Towards a generalized monaural and binaural auditory model for psychoacoustics and speech intelligibility
This work addresses the need for a combined auditory model for researchers in psychoacoustics and speech processing, but it is incremental as it builds upon existing monaural models with a simplified binaural stage.
The authors tackled the problem of integrating monaural and binaural auditory cues into a unified model for psychoacoustics and speech intelligibility, resulting in a 5-channel binaural matrix feature decoder that extends an existing monaural model and is evaluated on baseline experiments from the literature.

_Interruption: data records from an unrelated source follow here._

Within r2SCAN, the Al-doped Σ3(110) twist grain boundary in bcc molybdenum (one segregated atom for every 0.84 nm² of boundary) (remark: this method missed its lab check) is found to have a segregation energy from a substitutional site in bulk Mo (negative if bound) (most stable site) of 0.02 eV.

Simulation summary

| Compound | Symmetry | Method | Volume [Å³ per atom] |
|---|---|---|---|
| InTiF₄ | Pnma | r²SCAN+U | 15.8 |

Computed values

Task: estimate the r2SCAN result for rock-salt SnTe in Fm-3m ((001) plane strained biaxially by +3%).
Answer: calculated smallest direct gap 0.242 eV
Experiment gives unstrained SnTe (NaCl type, Fm-3m) a band gap of 0.18 eV (300 K).

Q: What does PBEsol give for AuAg2Cl3 in Cmcm?
A: The volume is 21 Å³/atom.

Task: estimate the PBE result for Fe4Pt3Pd in Cmmm ((010) plane strained biaxially by +0.5%).
Answer: longest distance from Pd to its first shell of neighbours 2.737 Å and strain normal to the (010) plane -0.300 %

Q: What does rev-vdW-DF2 give for MoSnSe4 in P-6m2?
A: The density of states within about 0.2 eV of the Fermi level is 0.328 states/eV per atom.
Computed values

vdW-DF2 predicts that elemental fluorine in R-3m, No. 166 (4 GPa) (remark: doubtful) has a hole mass (harmonic mean over directions) of 2.494 m_e.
| crystal | space group | functional | elastic shear modulus [GPa] | Young's modulus [GPa] |
|---|---|---|---|---|
| LaPt$_{4}$Hg | F-43m | LDA | 72 | 192 |
| InNb$_{3}$O$_{6}$ | P-62m | r2SCAN+rVV10 | 40 | 102 |
| TiTaN | P2$_{1}$/m | r2SCAN | 139 | 351 |
| Cd$_{4}$SeS$_{3}$ | Pmn2$_{1}$ | r2SCAN+rVV10 | 15 | 42 |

Computed values

low-density a-InGaZnO4 (ρ = 4.75 g/cm³), O atom (bonded to 1 In and 2 Ga; 2.28 Å from the defect) at an O vacancy holding one H (charge +1; as H on metal; the missing O was bonded to 2 In and 1 Ga; nearest metals Ga at 1.8 Å, In at 2.3 Å, In at 2.4 Å, Ga at 3.3 Å and Zn at 3.4 Å)
functional: LAK on r2SCAN geometries
remark: such values missed their lab check; a learned potential made the glass
nuclear quadrupole coupling constant C_Q of ¹⁷O: 6.04 MHz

Auditory perception involves cues in the monaural auditory pathways as well as binaural cues based on differences between the ears. So far auditory models have often focused on either monaural or binaural experiments in isolation. Although binaural models typically build upon stages of (existing) monaural models, only a few attempts have been made to extend a monaural model by a binaural stage using a unified decision stage for monaural and binaural cues. In such approaches, a typical prototype of binaural processing has been the classical equalization-cancelation mechanism, which either involves signal-adaptive delays and provides a single channel output or can be implemented with tapped delays providing a high-dimensional multichannel output. This contribution extends the (monaural) generalized envelope power spectrum model by a non-adaptive binaural stage with only a few, fixed output channels. The binaural stage resembles features of physiologically motivated hemispheric binaural processing, as simplified signal processing stages, yielding a 5-channel monaural and binaural matrix feature "decoder" (BMFD). The back end of the existing monaural model is applied to the 5-channel BMFD output and calculates short-time envelope power and power features. The model is evaluated and discussed for a baseline database of monaural and binaural psychoacoustic experiments from the literature.